**YOUR TASK:** As soon as the line containing "With r2SCAN, we" appears in the material below, start returning lines exactly, and end with the line containing "K2CdZrO4, I-4, -, MACE-MPA-0".
>>
First-principles data

With r2SCAN, we obtain for Sr3Al3Si2 (Cmcm) a reflectance at 450 nm of 46 %, a reflectance at 550 nm of 43 %, a reflectance at 633 nm of 43 % and a reflectance at 650 nm of 43 %.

Simulation summary

formula, space group, system, theory, remark, volume [Å³/atom], measured
KRbMg3GeP4, P2, +2.4% [001] uniaxial strain, PBEsol, -, 24.9, -
NaYS2 (sodium yttrium sulfide), R-3m, -, r²SCAN, -, 22.7, "volume = 22.49 Å³/atom (302 K, diffraction)"
La2SbSe, C2/m, -, HSE06, -, 31.4, -
BaIrF6, R-3m, -, PBEsol, -, 14.5, "BaIrF6 (R-3): volume = 14.38 Å³/atom (293 K, diffraction)"
InMg, P4/mmm, -, PET-OMat-S (machine-learned potential), -, 23.5, volume = 23.03 Å³/atom (diffraction)
Hf3MoCN3, Pm-3m, -, r²SCAN, -, 11.6, -
Sr4Au2N, I4/mmm, -, r2SCAN+SOC, -, 29.3, -
K2CdZrO4, I-4, -, MACE-MPA-0 (machine-learned potential), doubtful: it relaxed to a cell whose proportions differ from the given one's by over 8%, 19.9, -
With PBEsol on HSE06 geometries, we obtain for an oxygen–silicon divacancy in α-quartz SiO2 (charge -1, spin 1/2, about C1 symmetry, nucleus: Si with 4 O at 1.59 to 1.65 Å, 1.59 Å from the atom with the most spin) (remark: the isotropic part lacks core polarization) an isotropic ²⁹Si hyperfine coupling a of 20.6 MHz and an axial ²⁹Si hyperfine coupling b (A∥ = a + 2b) of -1.98 MHz.
Calculations on Re at an interstitial site in c-Si (charge 0, spin 1/2, about D2 symmetry, nucleus: Si with 4 Si at 2.36 Å, 6.08 Å from the atom with the most spin, mean of 8 alike) with HSE (remark: sensitive to the k-mesh; the isotropic part lacks core polarization) yield an isotropic ²⁹Si hyperfine coupling a of -7.18 MHz and an axial ²⁹Si hyperfine coupling b (A∥ = a + 2b) of -0.47 MHz.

{"compound": "Bi2Sb4SeTe8", "space_group": "Cm, No. 8", "system": "+2.4% isotropic strain within the (001) plane", "method": "TPSSh", "theoretical band gap [eV]": 0.5}
{"compound": "MnCo2Ni9", "space_group": "P4/mmm, No. 123", "method": "DFT (PBEsol)", "formation energy [eV per atom]": 0.0}
{"compound": "Ti2Te", "space_group": "P6_3/mmc, No. 194", "method": "r2SCAN meta-GGA", "density of states within about 0.2 eV of the Fermi level [states/eV per atom]": 0.714, "shear modulus (Hill average) [GPa]": 57.53, "Young's modulus (Hill average) [GPa]": 144.4, "elastic constant C11 [GPa]": 143.4, "elastic constant C12 [GPa]": 54.57, "elastic constant C13 [GPa]": 73.77}
{"compound": "CdZn2BiSb", "space_group": "P-3m1, No. 164", "system": "-1.5% isotropic strain within the (0001) plane", "method": "DFT (PBEsol)", "volume [Å³ per atom]": 24}
{"compound": "Mo2As2P", "space_group": "Cm, No. 8", "method": "revTPSS", "remark": "doubtful: it includes the strain energy of another functional's geometry", "formation energy [eV per atom]": -0.3}
{"compound": "Pb3Si3N8", "space_group": "P-6, No. 174", "method": "PET-OMAD-S (machine-learned potential)", "bulk modulus [GPa]": 113}
{"compound": "ordered Mg0.5Cd0.5Cl", "space_group": "P6_3/mmc, No. 194", "method": "optB86b-vdW", "remark": "without LO-TO splitting", "highest zone-center phonon [cm⁻¹]": 407}
{"compound": "TiVF6", "space_group": "I4/mmm, No. 139", "method": "r2SCAN meta-GGA", "formation energy [eV per atom]": -3.5}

Au-Ag-In-Sn compound Au2AgIn2Sn [P-4m2] by LAK -> DOS within ~0.2 eV of EF 0.346 states/eV per atom
La-Pt compound La2Pt [I4/mcm], fixed La2Ni cell by MS0 -> DOS within ~0.2 eV of EF 0.971 states/eV per atom
Mo2CSi [Imm2] by hybrid DFT (HSE06) (remark: doubtful: the cells may differ in a second way, such as a distortion that only some of them made, so their differences needn't come from the stated change) -> DOS within ~0.2 eV of EF 0.427 states/eV per atom, average vF 4.869 10⁵ m/s
Zr-Pd-Cu-Al compound Zr2PdCu3Al2 [P3m1] by DFT (LDA) -> DOS within ~0.2 eV of EF 0.419 states/eV per atom
Zr2PdH2 (zirconium palladium hydride) [I4/mmm] by vdW-DF2 -> DOS within ~0.2 eV of EF 0.752 states/eV per atom
CoNiGeSi3 [R3m], uniaxial strain ∥ [0001]: +1.6% by revTPSS -> DOS within ~0.2 eV of EF 0.203 states/eV per atom
Nb2W2CN3 [Pm] by hybrid DFT (HSE06) -> DOS within ~0.2 eV of EF 0.191 states/eV per atom
Ba-Cd-Ag compound Ba2Cd3Ag [R-3m], fixed Ba2Mg3Ag cell by rVV10 -> DOS within ~0.2 eV of EF 0.906 states/eV per atom
PuCl3 (plutonium chloride) [P63/m], biaxially strained by +1.5% in the (0001) plane by DFT (r2SCAN) (remark: doubtful) -> DOS within ~0.2 eV of EF 1.241 states/eV per atom, spin polarization around the Fermi energy 100 %
Nb-Cu-Sn compound Nb4CuSn [I422] by AM05 -> DOS within ~0.2 eV of EF 0.800 states/eV per atom
Ta-W-Nb compound TaW5Nb2 [I4/mmm], fixed TaW5Mo2 cell by hybrid DFT (HSE06) -> DOS within ~0.2 eV of EF 0.409 states/eV per atom
Au-Cu-Ga compound AuCuGa4 [P4/mmm] by vdW-DF-cx -> DOS within ~0.2 eV of EF 0.301 states/eV per atom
DFT results

reaction Ru(Cp)* → Ru* + (Cp)* on Ru(10-11) by rev-vdW-DF2 (remark: this method missed its lab check; the saddle has no imaginary mode on a rigid slab; the barrier may be too low, as DFT didn't follow the whole path; DFT didn't follow the whole path) -> activation barrier from the adsorbed reactant 0.74 eV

First-principles data

Calculations on MgZrO3 (I4/mcm, no. 140) with r²SCAN yield a formation energy of -3.05 eV/atom. Calculations on Te substituting for Se (site 3 of 6) in HfPt4S4Se6 (Cm) (1 in 12) with r²SCAN+D3(BJ) yield a lattice constant a of 31.07 Å, a lattice constant b of 3.660 Å, a lattice constant c of 5.742 Å, a mean distance from the doped site to its 3 nearest neighbours of 2.628 Å and a change in volume per atom of 0.978 %. With GGA-PBEsol, we obtain for a (10-10)-oriented AuInBi surface (P63mc, no. 186) (film thickness 7.8 Å) (remark: doubtful) a work function of 4.08 eV. Calculations on SnGe5S3Te3 (P1, no. 1) with HISS yield a theoretical widest gap near the Fermi level of 0.842 eV and a theoretical gap between filled and empty levels of 0.842 eV. With DFT-LDA, we obtain for the neutral Na vacancy (VNa) in anti-ReO3-type Na3N (32 atoms per supercell) a density of states within about 0.4 eV of the Fermi level of 0.729 states/eV per atom. Calculations on TiRh8 (I4/mmm, no. 139) with PET-OMAD-S (machine-learned potential) yield a formation energy of -0.25 eV/atom. Calculations on a (11-20)-oriented HfPo surface (P63/mmc, no. 194) (film thickness 3.7 Å) with WC yield a density of states within about 0.4 eV of the Fermi level of 1.472 states/eV per atom. Calculations on Ti4CoSn (P4/mcc, no. 124) with r²SCAN+rVV10 yield a density of states within about 0.4 eV of the Fermi level of 1.188 states/eV per atom. With r²SCAN, we obtain for a Mn dopant on a W site (MnW) (6-fold site) in HfW2 (P63/mmc, no. 194) (1-in-24 replacement) a lattice constant a of 5.381 Å, a lattice constant c of 8.625 Å, a mean distance from the doped site to its 6 nearest neighbours of 2.614 Å and a change in volume per atom of -0.981 %. Calculations on Ti3MoAl2 (P-3m1, no. 164) with GGA-PBEsol yield a formation energy of -0.38 eV/atom. With r²SCAN+SOC, we obtain for Ta2TiC3 (Pmmm, no. 47) a density of states within about 0.4 eV of the Fermi level of 0.302 states/eV per atom. Calculations on a Co dopant on a Cu site (CoCu) in Hf2CuGa (Fm-3m, no. 225) (Co doping level: 25%) with r²SCAN (remark: doubtful: the run may have ended in a false, metastable or unconverged electronic or spin state) yield a density of states within about 0.4 eV of the Fermi level of 0.566 states/eV per atom. With DFT-LDA, we obtain for a Te dopant on a Se site (TeSe) (next to 6 La) in La4YSe5 (I4/mmm, no. 139) (1-in-25 replacement) (remark: doubtful: it includes the strain energy of another functional's geometry) a substitution energy of 1.12 eV. Calculations on a (0 1 0)-oriented LaY5As6 surface (C2/m, no. 12) (film thickness 12.3 Å) with HSE yield a work function of 3.94 eV. With MS-B86bl, we obtain for a (1 0 0)-oriented SrS3 surface (Aea2, no. 41) (film thickness 6.7 Å) an electron affinity of 3.03 eV. Calculations on LaAg4In8 (C2/m) with GGA-PBEsol yield a density of states within about 0.4 eV of the Fermi level of 0.372 states/eV per atom, a shear modulus (Hill average) of 20.55 GPa, a Young's modulus (Hill average) of 56.08 GPa and a Poisson's ratio (Hill average) of 0.365.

Task: estimate the WC result for a Sc atom occupying a Ca lattice site (Sc_{Ca}) in monoclinic monocalcium aluminate (space group P2₁/m) (1 out of 4) (remark: doubtful: it includes the strain energy of another functional's geometry).
Answer: energy of substitution 1.8 eV

Task: estimate the DFT-HSE06 result for the (100) surface of MgAg2SiS4 (space group I-42m) (8.2 Å film).
Answer: theoretical electronic band gap 1.6 eV

Task: estimate the r2SCAN+D3(BJ) result for the (010) surface of ScZr5N6 (space group C2/m) (4.8 Å film).
Answer: density of states N(E) averaged over approximately EF ± 0.2 eV 0.595 states/eV per atom

Task: estimate the AM05 result for a neutral vacant Sn site (Va_{Sn}) in orthorhombic S3 Se1 Sn1 Zr1 (space group Imm2) (24-atom cell, chemical potentials of the pure elements) (remark: doubtful: it includes the strain energy of another functional's geometry).
Answer: ΔEf 2.8 eV

Task: estimate the HSE06+D3(BJ) result for a 2D slab of monoclinic S3 Sb4 Te3 (space group P2/m) (2-layer-thick film) (remark: doubtful: the cells may differ in a second way, such as a distortion that only some of them made, so their differences needn't come from the stated change).
Answer: theoretical min. direct gap 0.596 eV

Task: estimate the HISS+SOC result for a (1 0 1)-oriented tetragonal barium rhodium boride BaRh₂B₂ surface (space group I4/mmm) (11.0 Å slab) (remark: doubtful: it includes the strain energy of another functional's geometry).
Answer: surface formation energy 1.5 J/m^2

Task: estimate the r2SCAN+D3(BJ) result for HgNO3I (space group Pnma) (remark: doubtful).
Answer: hole effective mass mh* harmonically averaged over directions 4.090 m_0

Task: estimate the DFT-r2SCAN result for tetragonal tin cadmium mercury selenide SnCd₂HgSe₄ (space group I4̄).
Answer: E_f -0.4 eV atom⁻¹

Q: What does DFT-r2SCAN give for an Al atom occupying a Si lattice site (Al_{Si}) in cubic uranium rhenium silicide U₄Re₇Si₆ (space group Im3̄m) (1 out of 12)?
A: The density of states N(E) averaged over approximately EF ± 0.4 eV is 0.809 states/eV per atom.

Q: What does HSE12 give for a (0 1 0)-oriented orthorhombic Mg1 S1 Se2 Zn2 surface (space group Imm2) (10.0 Å slab)?
A: The IP is 6.7 eV.

Q: What does DFT-HSE06 give for a (1 1 0)-oriented tetragonal Rh-Cu-Al compound Rh₅CuAl₄ surface (space group P4/mmm) (8.4 Å slab) (remark: doubtful: it includes the strain energy of another functional's geometry)?
A: The surface formation energy is 2.2 J/m^2.

Task: estimate the DFT-PBEsol result for a neutral vacant Hf site (Va_{Hf}) in tetragonal hafnium tantalum vanadium germanide HfTaV₂Ge₂ (space group P4mm) (periodic cell with 24 atoms).
Answer: density of states N(E) averaged over approximately EF ± 0.4 eV 0.534 states/eV per atom

Q: What does optB88-vdW give for tetragonal Hf-Zr-Zn compound HfZr₄Zn (space group P4/mmm)?
A: The density of states N(E) averaged over approximately EF ± 0.2 eV is 1.315 states/eV per atom.

Task: estimate the DFT-HSE06 result for Fe substituting for Cd in CdP2 (space group Pna21) (1 in 8).
Answer: lattice parameter along the a axis 9.880 Å, length of lattice vector b 5.407 Å, lattice parameter c 5.180 Å, average distance from the dopant site to its 4 nearest neighbors 2.472 Å and ΔV/V (per-atom volumes) -1.733 %

Q: What does TM give for the (10-11) surface of La2Pd6Sn (space group P-3m1) (7.7 Å film)?
A: The density of states N(E) averaged over approximately EF ± 0.2 eV is 0.446 states/eV per atom.

Task: estimate the DFT-PBEsol result for hexagonal scandium molybdenum carbide ScMoC₂ (space group P6₃/mmc) (remark: without LO-TO splitting).
Answer: top zone-centre optical mode 652 cm^-1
<<
**REPLY TO THE TASK:**
With r2SCAN, we obtain for Sr3Al3Si2 (Cmcm) a reflectance at 450 nm of 46 %, a reflectance at 550 nm of 43 %, a reflectance at 633 nm of 43 % and a reflectance at 650 nm of 43 %.

Simulation summary

formula, space group, system, theory, remark, volume [Å³/atom], measured
KRbMg3GeP4, P2, +2.4% [001] uniaxial strain, PBEsol, -, 24.9, -
NaYS2 (sodium yttrium sulfide), R-3m, -, r²SCAN, -, 22.7, "volume = 22.49 Å³/atom (302 K, diffraction)"
La2SbSe, C2/m, -, HSE06, -, 31.4, -
BaIrF6, R-3m, -, PBEsol, -, 14.5, "BaIrF6 (R-3): volume = 14.38 Å³/atom (293 K, diffraction)"
InMg, P4/mmm, -, PET-OMat-S (machine-learned potential), -, 23.5, volume = 23.03 Å³/atom (diffraction)
Hf3MoCN3, Pm-3m, -, r²SCAN, -, 11.6, -
Sr4Au2N, I4/mmm, -, r2SCAN+SOC, -, 29.3, -
K2CdZrO4, I-4, -, MACE-MPA-0 (machine-learned potential), doubtful: it relaxed to a cell whose proportions differ from the given one's by over 8%, 19.9, -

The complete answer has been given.